Durham University
Programme and Module Handbook

Postgraduate Programme and Module Handbook 2024-2025

Module ARCH43230: HERITAGE LANDSCAPES OF EAST ASIA: CONTEMPORARY PRACTICES AND CHALLENGES

Department: Archaeology

ARCH43230: HERITAGE LANDSCAPES OF EAST ASIA: CONTEMPORARY PRACTICES AND CHALLENGES

Type Open Level 4 Credits 30 Availability Not available in 2024/2025 Module Cap None.

Prerequisites

  • None

Corequisites

  • None

Excluded Combination of Modules

  • None

Aims

  • This module aims to provide students with deep knowledge and a critical understanding of the contemporary practices and challenges surrounding heritage landscapes of East Asia in relation to broader, globalised contexts. It is open to students on the MA in International Cultural Heritage Management and the MA in Museum and Artefact Studies, as well as Masters students in other relevant programmes.
  • It has four specific aims:
  • 1. To enhance students’ knowledge and understanding of heritage landscapes (including heritage objects, sites, places, beliefs and traditions, and museums) of East Asian societies as concepts, practices, arenas of converging forces, and expressions of value, identity, memory, and emotion.
  • 2. To enable students to identify, conceptualise and critically analyse the complexities surrounding heritage production, governance and funding, conservation, management, and consumption in East Asian contexts with appropriate theoretical and methodological frameworks.
  • 3. To equip students with alternative ways of thinking about and analysing current issues and debates in heritage and museum studies, transcending dichotomised borderlines between “Eastern” and “Western” ideas and practices.

================================

**Task**
According to the module description for Heritage Landscapes of East Asia, how many credits does the module carry?

**The data**
================================

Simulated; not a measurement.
{"formula": "LaTa7O19", "space_group": "P-6c2", "property": "Seebeck coefficient against doping and temperature", "of": {"carriers": "holes"}, "method": {"name": "Boltzmann equation at a constant relaxation time, on HSE06's bands with spin–orbit coupling, as our own script fitted them to its levels and r²SCAN's", "program": "The DFT code and BoltzTraP2 26.3.1", "known_error": "In our only tests with gaps over 1 eV in r²SCAN, on three oxides and TiCoSb, whose gaps reach 2.2 eV, it fell short of all 14 measured coefficients, typically by a third."}, "notes": ["BoltzTraP2 interpolated the bands from 60 k-points that symmetry leaves distinct, and misses further points near the edges by about 3 meV.", "Each mass is that of one parabolic band with as many holes and the same conductivity or Seebeck coefficient.", "The values without an axis are for grains of all orientations side by side.", "While one sign of carrier conducts, the coefficient depends on how the relaxation time changes with energy, and not on its length. The second set of values has scattering in proportion to the density of states, which in doped crystals missed measurements by more, nearly always falling short, and sometimes had the wrong sign.", "Doping only moves the Fermi level in the static crystal's bands, which is crude at 10²¹ per cm³. Phonon drag and polarons are left out, and whether the crystal can be so doped or so heated isn't calculated.", "The remaining notes are on the crystal's structure and ground state.", "In a wide-gap oxide of Ti, V, Nb, Ta, Mo or W, the gap in r²SCAN is typically 0 to 15% below the measured edge of absorption, by our tests.", "With spin–orbit coupling a gap in r²SCAN is usually too narrow, so it needn't be nearer the real one than the gap without."], "caution": "Some of these results are doubtful; see the notes after them.", "structure": {"cell": {"a": 6.243, "c": 20.029}, "sites": [["La", "2a", 0, 0, 0], ["Ta", "2c", "1/3", "2/3", 0], ["Ta", "12l", 0.0265, 0.3351, 0.1563], ["O", "4g", 0, 0, 0.1327], ["O", "4h", "1/3", "2/3", 0.1681], ["O", "6k", 0.0425, 0.2905, 0.25], ["O", "12l", 0.0977, 0.3888, 0.0575], ["O", "12l", 0.4206, 0.0877, 0.6538]], "relaxed_in": "r²SCAN", "starting_structure": "a calculated one from the Materials Project"}, "values": {"net_doping_per_cm3": [1e+18, 1e+19, 1e+20, 1e+21], "seebeck_coefficient_microvolt_per_K": {"300 K": [676, 479, 289, 127], "600 K": [789, 591, 394, 206], "900 K": [851, 653, 455, 263]}, "seebeck_coefficient_with_scattering_by_density_of_states_microvolt_per_K": {"300 K": [551, 353, 162, 18], "600 K": [691, 493, 297, 124], "900 K": [769, 571, 374, 191]}, "seebeck_coefficient_by_axis_microvolt_per_K": {"a": {"300 K": [661, 463, 274, 119], "600 K": [796, 597, 401, 219], "900 K": [865, 667, 469, 279]}, "c": {"300 K": [735, 537, 341, 146], "600 K": [769, 571, 372, 167], "900 K": [797, 598, 400, 199]}}, "conductivity_over_relaxation_time_1e18_per_ohm_m_s": {"300 K": [0.0057, 0.057, 0.52, 3.5], "600 K": [0.0029, 0.029, 0.28, 2.5], "900 K": [0.0023, 0.023, 0.23, 2.2]}, "conductivity_over_relaxation_time_by_axis_1e18_per_ohm_m_s": {"a": {"300 K": [0.0068, 0.067, 0.61, 3.7], "600 K": [0.0033, 0.033, 0.32, 2.8], "900 K": [0.0028, 0.028, 0.28, 2.6]}, "c": {"300 K": [0.0035, 0.035, 0.35, 3.1], "600 K": [0.0021, 0.021, 0.21, 1.8], "900 K": [0.0014, 0.014, 0.14, 1.2]}}, "fermi_level_below_the_valence_band_top_eV": {"300 K": [-0.14, -0.08, -0.02, 0.05], "600 K": [-0.36, -0.24, -0.12, 0.01], "900 K": [-0.59, -0.42, -0.24, -0.05]}, "conductivity_mass_in_electron_masses": {"300 K": [4.9, 5.0, 5.4, 8.0], "600 K": [9.8, 9.8, 10, 11], "900 K": [12, 12, 12, 13]}, "seebeck_mass_in_electron_masses": {"300 K": [4.1, 4.1, 4.3, 4.9], "600 K": [4.9, 4.9, 5.0, 5.1], "900 K": [5.3, 5.3, 5.3, 5.4]}, "highest_power_factor_over_relaxation_time_1e10_W_per_m_K2_s": {"300 K": 6.2, "600 K": 10, "900 K": 15}, "doping_at_that_power_factor_per_cm3": {"300 K": 5e+20, "600 K": 1e+21, "900 K": 1e+21}, "seebeck_coefficient_at_that_power_factor_microvolt_per_K": {"300 K": 170, "600 K": 206, "900 K": 263}, "gap_of_these_bands_eV": 4.59}, "ground_state": {"method": "r²SCAN", "program": "dft", "energy_above_hull_meV_per_atom": 0, "magnetic_order": "none"}, "notes_on_the_results": {"notes": ["The bands are r²SCAN's, corrected by a fit to HSE06's own levels at 33 k-points. Near the edges the fit misses a point that is left out of it by about 4 meV, on average.", "The bands have a gap of 4.59 eV, against a gap of 3.57 eV in r²SCAN with spin–orbit coupling. HSE06 places f bands only roughly, so these results would be unreliable if the narrow f bands of La lay near a band edge, which this calculation doesn't tell.", "Within 0.3 eV of their top, the valence bands have maxima at Γ (one valley), at A (one valley, 0.01 eV lower), at K (2 valleys, 0.04 eV lower), at Γ (one valley, 0.07 eV lower) and further off at other points. Near the valence band's top the fit misses one of HSE06's own levels by 25 meV, so a valley there may be only the fit's, and the holes' masses and coefficients may be well off. Valleys with a barrier of under 15 meV between them count as one.", "In so long a cell, one of the valleys that are listed at Γ and A may be only another's fold along c.", "The highest power factor is sought among the dopings of 10¹⁷ to 10²¹ per cm³ that give the coefficient the carriers' own sign, and leave the Fermi level within 0.5 eV of the gap. At 600 and 900 K it is still rising at one of those limits.", "The remaining notes are on the crystal's structure and ground state.", "The ground state's band edges weren't searched for again with spin–orbit coupling, so its gap with that may be too wide."]}, "run_times": {"this_property": ["r²SCAN+SOC single point with band energies, 6 runs (54 atoms, 32 k-points): from 57 s (bands at 4 k-points) to 3.4 min (bands at 30 k-points) on 16 vCPUs, summing to 11 min.", "Gaussian-process model of a hybrid's correction to the bands, 3 runs: 1 to 2 s each on 4 vCPUs (Intel Xeon), summing to 5 s.", "HSE06+SOC single point with band energies, 5 runs (54 atoms, 9 k-points, bands at 6 k-points, light settings): 34 to 55 min each on 8 vCPUs (AMD EPYC), summing to 3.6 h.", "BoltzTraP2, band interpolation and Boltzmann transport (54 atoms, 80 bands, 60 irreducible k-points): 9 s on 4 vCPUs (Intel Xeon).", "BoltzTraP2, band interpolation and search for valleys (54 atoms, 80 bands, 60 irreducible k-points): 2 s on 4 vCPUs (Intel Xeon).", "Together these used 32 vCPU-hours."]}}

================================

**Your solution**
The module carries 30 credits.